### Exercise goal
Show all the lines in the data below that include the word "magnetic".

### Given records
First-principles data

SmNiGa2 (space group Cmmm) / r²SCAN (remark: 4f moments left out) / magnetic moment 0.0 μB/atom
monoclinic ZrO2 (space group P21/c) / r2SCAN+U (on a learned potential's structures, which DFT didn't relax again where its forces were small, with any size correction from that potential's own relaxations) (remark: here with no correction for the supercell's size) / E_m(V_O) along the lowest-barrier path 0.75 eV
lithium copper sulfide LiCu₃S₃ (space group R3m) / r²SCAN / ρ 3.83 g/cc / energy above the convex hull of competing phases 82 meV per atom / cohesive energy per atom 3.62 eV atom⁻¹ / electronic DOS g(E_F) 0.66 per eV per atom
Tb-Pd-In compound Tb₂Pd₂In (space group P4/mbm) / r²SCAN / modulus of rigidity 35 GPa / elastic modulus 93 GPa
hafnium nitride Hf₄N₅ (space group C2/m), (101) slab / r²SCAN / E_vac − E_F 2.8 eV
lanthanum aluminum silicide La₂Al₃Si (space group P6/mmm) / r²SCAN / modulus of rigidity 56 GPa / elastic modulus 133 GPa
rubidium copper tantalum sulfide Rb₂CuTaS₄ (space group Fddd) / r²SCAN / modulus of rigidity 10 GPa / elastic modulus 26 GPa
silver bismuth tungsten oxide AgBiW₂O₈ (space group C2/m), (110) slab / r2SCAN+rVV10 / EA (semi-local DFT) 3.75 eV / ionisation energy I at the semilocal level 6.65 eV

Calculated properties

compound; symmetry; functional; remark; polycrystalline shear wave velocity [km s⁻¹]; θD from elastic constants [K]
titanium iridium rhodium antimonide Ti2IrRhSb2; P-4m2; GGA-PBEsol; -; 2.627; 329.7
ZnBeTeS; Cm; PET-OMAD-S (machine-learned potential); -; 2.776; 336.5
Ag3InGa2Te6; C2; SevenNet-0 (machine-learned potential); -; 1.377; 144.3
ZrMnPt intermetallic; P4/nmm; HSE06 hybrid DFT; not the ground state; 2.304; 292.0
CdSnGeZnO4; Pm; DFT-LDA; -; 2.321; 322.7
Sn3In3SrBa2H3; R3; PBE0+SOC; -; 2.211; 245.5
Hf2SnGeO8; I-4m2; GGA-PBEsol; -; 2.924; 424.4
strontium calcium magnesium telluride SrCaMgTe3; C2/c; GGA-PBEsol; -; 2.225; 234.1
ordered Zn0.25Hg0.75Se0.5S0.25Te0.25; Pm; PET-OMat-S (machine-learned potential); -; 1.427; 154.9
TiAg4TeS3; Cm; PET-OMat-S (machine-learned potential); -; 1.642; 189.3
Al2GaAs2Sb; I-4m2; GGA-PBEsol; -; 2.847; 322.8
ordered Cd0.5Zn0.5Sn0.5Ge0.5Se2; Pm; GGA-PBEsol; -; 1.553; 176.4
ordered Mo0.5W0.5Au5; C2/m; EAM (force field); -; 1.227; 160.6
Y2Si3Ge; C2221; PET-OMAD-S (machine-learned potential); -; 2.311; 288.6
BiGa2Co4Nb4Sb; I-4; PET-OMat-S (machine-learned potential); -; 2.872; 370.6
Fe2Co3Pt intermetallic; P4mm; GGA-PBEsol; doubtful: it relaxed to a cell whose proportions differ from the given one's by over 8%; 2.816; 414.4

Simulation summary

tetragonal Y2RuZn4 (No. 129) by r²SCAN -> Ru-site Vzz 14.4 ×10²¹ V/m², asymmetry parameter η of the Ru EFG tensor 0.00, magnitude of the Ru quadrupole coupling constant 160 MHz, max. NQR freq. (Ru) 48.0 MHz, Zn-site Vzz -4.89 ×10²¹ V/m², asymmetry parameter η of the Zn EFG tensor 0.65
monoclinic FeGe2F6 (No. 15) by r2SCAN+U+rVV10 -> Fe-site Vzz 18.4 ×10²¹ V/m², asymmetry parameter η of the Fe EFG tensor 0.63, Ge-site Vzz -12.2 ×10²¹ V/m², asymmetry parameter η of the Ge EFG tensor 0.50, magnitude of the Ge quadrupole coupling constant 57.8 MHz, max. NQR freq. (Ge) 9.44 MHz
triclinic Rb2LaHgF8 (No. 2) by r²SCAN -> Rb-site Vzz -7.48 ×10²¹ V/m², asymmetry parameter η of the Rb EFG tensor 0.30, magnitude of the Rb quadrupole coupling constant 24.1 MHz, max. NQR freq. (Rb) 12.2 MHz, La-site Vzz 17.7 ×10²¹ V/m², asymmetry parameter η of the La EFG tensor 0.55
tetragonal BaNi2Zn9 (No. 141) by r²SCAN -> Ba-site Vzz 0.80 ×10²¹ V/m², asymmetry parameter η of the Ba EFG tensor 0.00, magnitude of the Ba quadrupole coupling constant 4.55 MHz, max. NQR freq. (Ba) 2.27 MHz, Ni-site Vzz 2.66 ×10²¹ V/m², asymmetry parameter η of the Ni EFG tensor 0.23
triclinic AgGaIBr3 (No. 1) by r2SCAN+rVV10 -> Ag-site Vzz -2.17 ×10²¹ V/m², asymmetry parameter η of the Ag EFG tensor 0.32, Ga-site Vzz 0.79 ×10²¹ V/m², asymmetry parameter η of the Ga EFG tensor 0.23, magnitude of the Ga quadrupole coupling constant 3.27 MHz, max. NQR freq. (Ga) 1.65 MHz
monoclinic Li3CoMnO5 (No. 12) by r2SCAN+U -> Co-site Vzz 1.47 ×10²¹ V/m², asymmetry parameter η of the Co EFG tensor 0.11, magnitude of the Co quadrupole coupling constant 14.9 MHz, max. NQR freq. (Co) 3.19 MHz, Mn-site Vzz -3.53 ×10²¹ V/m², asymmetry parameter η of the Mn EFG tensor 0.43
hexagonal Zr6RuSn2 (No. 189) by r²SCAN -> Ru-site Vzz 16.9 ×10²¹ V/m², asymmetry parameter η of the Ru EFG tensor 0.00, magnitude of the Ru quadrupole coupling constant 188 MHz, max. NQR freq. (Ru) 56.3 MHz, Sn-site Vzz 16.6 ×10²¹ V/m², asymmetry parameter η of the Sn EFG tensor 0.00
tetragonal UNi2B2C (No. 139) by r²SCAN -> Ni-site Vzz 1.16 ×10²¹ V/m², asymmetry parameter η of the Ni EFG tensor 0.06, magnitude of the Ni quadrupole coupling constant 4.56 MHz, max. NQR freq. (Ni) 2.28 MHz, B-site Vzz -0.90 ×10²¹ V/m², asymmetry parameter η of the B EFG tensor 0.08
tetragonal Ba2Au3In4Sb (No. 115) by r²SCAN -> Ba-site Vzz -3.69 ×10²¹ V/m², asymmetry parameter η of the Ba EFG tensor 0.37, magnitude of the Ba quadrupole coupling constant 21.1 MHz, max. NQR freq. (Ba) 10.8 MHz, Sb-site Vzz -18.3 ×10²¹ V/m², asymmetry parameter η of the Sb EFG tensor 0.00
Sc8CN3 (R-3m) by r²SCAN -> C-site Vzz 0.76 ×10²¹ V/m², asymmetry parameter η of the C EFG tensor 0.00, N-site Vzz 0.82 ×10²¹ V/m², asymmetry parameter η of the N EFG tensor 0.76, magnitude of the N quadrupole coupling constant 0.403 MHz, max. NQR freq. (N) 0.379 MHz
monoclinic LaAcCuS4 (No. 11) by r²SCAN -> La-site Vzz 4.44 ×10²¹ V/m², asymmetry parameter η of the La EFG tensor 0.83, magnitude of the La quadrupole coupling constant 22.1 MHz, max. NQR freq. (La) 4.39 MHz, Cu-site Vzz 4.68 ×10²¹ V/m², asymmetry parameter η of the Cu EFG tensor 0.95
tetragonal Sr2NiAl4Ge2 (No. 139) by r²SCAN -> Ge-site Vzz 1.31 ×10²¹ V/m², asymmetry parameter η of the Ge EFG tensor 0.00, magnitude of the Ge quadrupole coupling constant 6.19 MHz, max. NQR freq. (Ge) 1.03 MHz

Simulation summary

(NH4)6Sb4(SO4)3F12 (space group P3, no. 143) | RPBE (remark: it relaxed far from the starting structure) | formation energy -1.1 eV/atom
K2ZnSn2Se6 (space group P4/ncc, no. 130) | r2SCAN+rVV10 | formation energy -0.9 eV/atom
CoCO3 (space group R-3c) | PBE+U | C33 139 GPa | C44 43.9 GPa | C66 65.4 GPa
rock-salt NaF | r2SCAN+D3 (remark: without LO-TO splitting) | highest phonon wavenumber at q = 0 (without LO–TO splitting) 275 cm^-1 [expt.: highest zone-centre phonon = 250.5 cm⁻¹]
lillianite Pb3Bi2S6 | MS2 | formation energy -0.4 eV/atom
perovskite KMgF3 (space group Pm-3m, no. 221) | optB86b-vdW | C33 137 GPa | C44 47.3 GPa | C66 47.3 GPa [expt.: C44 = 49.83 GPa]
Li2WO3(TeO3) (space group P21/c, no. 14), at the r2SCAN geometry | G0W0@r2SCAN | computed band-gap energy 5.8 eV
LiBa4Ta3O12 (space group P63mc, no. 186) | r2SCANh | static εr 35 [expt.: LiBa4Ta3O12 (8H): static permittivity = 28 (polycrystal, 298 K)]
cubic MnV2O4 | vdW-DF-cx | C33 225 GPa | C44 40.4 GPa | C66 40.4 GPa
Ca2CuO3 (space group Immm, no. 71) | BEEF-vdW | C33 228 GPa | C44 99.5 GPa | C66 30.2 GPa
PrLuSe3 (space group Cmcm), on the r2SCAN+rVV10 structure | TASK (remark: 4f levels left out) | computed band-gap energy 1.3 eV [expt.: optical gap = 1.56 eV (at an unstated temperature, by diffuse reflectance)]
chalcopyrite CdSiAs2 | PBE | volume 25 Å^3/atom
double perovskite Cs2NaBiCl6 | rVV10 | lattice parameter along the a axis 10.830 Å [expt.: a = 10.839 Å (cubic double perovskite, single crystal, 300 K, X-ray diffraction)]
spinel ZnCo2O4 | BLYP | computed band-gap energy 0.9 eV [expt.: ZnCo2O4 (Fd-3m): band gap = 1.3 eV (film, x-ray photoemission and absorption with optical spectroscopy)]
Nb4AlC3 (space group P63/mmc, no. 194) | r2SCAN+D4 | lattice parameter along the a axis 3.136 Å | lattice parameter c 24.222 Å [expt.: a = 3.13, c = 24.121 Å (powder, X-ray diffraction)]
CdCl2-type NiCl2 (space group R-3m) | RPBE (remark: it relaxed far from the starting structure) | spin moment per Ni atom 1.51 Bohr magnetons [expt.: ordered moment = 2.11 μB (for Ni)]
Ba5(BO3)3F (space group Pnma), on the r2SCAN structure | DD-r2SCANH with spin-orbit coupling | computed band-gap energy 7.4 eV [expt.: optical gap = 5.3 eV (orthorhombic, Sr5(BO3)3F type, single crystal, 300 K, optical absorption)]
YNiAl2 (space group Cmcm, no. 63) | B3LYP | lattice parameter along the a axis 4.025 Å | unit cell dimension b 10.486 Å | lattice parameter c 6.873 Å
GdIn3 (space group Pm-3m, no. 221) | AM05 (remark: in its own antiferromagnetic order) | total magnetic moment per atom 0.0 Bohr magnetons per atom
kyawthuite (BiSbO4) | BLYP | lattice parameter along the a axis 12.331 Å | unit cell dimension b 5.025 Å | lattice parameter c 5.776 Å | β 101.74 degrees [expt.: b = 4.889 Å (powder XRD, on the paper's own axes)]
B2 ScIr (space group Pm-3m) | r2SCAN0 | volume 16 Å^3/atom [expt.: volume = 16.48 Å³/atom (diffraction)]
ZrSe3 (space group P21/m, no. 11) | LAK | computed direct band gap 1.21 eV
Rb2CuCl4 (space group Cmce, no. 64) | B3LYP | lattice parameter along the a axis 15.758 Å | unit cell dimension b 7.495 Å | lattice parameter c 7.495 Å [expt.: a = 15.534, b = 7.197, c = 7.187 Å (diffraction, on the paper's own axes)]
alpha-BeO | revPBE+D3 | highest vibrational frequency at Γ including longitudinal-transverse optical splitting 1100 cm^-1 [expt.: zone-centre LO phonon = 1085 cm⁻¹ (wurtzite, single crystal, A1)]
...
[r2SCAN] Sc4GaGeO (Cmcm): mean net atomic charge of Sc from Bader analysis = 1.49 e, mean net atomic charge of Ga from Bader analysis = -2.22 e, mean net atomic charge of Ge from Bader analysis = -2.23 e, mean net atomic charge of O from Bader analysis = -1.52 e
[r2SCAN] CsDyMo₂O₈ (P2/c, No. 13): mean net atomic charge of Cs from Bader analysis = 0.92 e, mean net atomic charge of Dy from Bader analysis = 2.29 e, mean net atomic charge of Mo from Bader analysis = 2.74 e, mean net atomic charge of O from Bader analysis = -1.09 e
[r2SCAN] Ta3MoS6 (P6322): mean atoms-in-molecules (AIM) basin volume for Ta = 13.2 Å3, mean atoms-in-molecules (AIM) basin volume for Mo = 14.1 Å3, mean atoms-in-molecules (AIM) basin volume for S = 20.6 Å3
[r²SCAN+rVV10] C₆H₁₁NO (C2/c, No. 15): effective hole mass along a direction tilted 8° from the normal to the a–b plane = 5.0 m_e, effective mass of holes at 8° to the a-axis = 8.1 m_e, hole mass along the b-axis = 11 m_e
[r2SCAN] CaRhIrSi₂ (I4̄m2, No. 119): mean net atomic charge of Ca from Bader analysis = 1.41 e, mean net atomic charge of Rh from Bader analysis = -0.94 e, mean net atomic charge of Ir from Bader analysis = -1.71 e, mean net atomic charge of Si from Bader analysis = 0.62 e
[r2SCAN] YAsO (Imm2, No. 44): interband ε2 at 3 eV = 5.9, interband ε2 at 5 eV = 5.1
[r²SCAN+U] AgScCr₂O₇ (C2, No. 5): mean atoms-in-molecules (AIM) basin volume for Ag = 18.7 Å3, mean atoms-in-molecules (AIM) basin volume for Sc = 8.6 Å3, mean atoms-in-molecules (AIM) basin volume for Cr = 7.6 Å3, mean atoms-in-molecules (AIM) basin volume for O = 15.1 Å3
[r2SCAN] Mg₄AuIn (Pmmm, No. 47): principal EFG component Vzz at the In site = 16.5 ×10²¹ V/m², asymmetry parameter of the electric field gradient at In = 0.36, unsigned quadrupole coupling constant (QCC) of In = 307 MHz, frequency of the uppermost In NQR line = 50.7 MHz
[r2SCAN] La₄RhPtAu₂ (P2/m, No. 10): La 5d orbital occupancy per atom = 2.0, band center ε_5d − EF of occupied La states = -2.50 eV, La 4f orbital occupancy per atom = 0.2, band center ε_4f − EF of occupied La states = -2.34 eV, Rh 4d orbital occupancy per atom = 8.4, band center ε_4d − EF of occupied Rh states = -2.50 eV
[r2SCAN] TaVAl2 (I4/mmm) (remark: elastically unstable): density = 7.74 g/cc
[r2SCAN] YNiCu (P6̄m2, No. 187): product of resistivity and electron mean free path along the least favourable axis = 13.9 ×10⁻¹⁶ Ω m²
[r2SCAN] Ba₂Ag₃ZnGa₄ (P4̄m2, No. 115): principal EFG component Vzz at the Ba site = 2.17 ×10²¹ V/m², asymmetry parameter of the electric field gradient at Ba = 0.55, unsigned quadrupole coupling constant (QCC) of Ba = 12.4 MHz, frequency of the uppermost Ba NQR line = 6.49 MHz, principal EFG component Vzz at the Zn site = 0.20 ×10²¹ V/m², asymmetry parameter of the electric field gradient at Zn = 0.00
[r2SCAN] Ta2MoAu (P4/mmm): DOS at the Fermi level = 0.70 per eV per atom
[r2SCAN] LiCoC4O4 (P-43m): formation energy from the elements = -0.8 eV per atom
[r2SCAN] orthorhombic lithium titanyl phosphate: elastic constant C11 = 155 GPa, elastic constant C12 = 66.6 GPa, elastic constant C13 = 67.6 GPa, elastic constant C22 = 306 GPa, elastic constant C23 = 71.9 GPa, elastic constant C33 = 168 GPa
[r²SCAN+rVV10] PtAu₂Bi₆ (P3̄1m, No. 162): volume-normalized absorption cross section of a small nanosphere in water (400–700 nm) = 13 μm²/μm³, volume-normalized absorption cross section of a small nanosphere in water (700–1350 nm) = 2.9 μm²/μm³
==
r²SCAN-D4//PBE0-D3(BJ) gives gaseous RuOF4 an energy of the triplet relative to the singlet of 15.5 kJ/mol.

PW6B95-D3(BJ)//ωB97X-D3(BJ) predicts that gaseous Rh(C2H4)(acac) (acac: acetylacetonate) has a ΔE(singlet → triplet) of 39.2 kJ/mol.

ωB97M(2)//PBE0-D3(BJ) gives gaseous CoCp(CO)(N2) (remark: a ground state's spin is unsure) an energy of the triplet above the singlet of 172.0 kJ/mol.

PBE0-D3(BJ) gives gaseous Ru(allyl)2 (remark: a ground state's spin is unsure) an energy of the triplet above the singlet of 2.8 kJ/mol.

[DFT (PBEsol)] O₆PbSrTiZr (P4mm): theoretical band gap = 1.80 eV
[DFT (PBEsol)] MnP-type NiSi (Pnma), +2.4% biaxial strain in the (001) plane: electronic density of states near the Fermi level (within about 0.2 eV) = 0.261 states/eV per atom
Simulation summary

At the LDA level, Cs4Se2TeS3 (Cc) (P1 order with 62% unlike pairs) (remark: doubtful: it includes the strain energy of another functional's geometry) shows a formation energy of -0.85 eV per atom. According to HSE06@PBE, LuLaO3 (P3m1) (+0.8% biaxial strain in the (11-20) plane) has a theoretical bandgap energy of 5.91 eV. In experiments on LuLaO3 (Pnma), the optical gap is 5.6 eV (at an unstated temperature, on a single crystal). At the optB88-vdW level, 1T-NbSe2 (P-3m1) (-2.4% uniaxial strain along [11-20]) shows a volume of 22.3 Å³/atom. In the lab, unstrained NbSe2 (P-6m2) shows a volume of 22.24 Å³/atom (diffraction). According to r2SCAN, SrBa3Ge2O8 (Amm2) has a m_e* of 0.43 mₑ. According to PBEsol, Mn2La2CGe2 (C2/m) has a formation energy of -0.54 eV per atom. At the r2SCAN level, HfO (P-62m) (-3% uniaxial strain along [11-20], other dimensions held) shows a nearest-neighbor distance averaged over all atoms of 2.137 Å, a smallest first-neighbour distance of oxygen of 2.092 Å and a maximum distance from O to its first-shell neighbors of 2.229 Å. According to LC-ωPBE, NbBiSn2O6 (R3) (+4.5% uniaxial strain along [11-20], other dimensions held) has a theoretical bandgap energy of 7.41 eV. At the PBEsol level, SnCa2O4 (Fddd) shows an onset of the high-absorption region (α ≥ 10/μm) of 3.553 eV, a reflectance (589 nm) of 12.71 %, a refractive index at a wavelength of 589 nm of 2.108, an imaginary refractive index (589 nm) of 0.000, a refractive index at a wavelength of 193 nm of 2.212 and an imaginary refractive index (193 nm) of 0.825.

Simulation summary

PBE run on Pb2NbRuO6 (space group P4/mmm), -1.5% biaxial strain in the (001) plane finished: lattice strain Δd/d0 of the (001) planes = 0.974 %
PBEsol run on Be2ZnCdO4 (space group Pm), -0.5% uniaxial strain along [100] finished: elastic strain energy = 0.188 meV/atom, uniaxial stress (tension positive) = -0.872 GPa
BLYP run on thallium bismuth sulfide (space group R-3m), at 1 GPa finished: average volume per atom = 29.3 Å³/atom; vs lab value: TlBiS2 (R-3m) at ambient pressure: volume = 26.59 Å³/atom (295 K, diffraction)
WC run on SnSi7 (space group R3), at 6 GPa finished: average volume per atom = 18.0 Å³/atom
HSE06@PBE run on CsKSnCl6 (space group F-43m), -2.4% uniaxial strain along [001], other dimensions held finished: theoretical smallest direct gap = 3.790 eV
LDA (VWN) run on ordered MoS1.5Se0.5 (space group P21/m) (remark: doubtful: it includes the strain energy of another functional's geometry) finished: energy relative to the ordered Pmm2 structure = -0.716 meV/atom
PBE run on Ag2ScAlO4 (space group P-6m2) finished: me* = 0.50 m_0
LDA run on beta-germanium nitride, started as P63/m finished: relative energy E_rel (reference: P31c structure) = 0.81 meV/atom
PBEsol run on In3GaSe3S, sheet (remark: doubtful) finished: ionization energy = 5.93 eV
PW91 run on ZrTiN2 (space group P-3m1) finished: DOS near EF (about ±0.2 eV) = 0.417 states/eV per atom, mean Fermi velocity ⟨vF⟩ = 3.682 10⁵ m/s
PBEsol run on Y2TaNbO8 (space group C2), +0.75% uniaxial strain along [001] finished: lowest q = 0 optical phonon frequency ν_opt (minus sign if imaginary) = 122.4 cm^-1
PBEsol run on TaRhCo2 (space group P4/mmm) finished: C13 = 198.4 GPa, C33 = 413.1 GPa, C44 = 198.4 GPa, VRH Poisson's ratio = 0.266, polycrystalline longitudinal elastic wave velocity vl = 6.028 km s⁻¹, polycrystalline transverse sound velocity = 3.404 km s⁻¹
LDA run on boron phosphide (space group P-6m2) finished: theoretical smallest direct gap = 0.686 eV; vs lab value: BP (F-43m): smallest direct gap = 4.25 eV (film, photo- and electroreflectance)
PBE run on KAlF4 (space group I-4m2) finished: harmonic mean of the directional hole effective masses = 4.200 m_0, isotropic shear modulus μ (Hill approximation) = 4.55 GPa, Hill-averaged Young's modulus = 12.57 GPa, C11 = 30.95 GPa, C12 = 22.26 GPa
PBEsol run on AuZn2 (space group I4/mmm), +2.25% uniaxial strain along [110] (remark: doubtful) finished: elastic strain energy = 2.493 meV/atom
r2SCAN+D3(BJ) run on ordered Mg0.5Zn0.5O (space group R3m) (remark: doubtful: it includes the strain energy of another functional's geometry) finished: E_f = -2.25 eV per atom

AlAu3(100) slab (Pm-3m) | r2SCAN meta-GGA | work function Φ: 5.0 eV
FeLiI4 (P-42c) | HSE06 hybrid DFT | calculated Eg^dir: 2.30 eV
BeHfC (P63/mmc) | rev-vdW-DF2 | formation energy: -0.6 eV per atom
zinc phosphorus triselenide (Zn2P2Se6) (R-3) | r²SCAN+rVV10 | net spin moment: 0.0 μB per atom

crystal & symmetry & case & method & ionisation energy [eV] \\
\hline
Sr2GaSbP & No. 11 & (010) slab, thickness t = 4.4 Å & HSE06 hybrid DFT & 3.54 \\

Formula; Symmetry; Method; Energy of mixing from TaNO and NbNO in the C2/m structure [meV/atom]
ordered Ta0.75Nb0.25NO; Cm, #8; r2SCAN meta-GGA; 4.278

### Completed exercise
SmNiGa2 (space group Cmmm) / r²SCAN (remark: 4f moments left out) / magnetic moment 0.0 μB/atom
GdIn3 (space group Pm-3m, no. 221) | AM05 (remark: in its own antiferromagnetic order) | total magnetic moment per atom 0.0 Bohr magnetons per atom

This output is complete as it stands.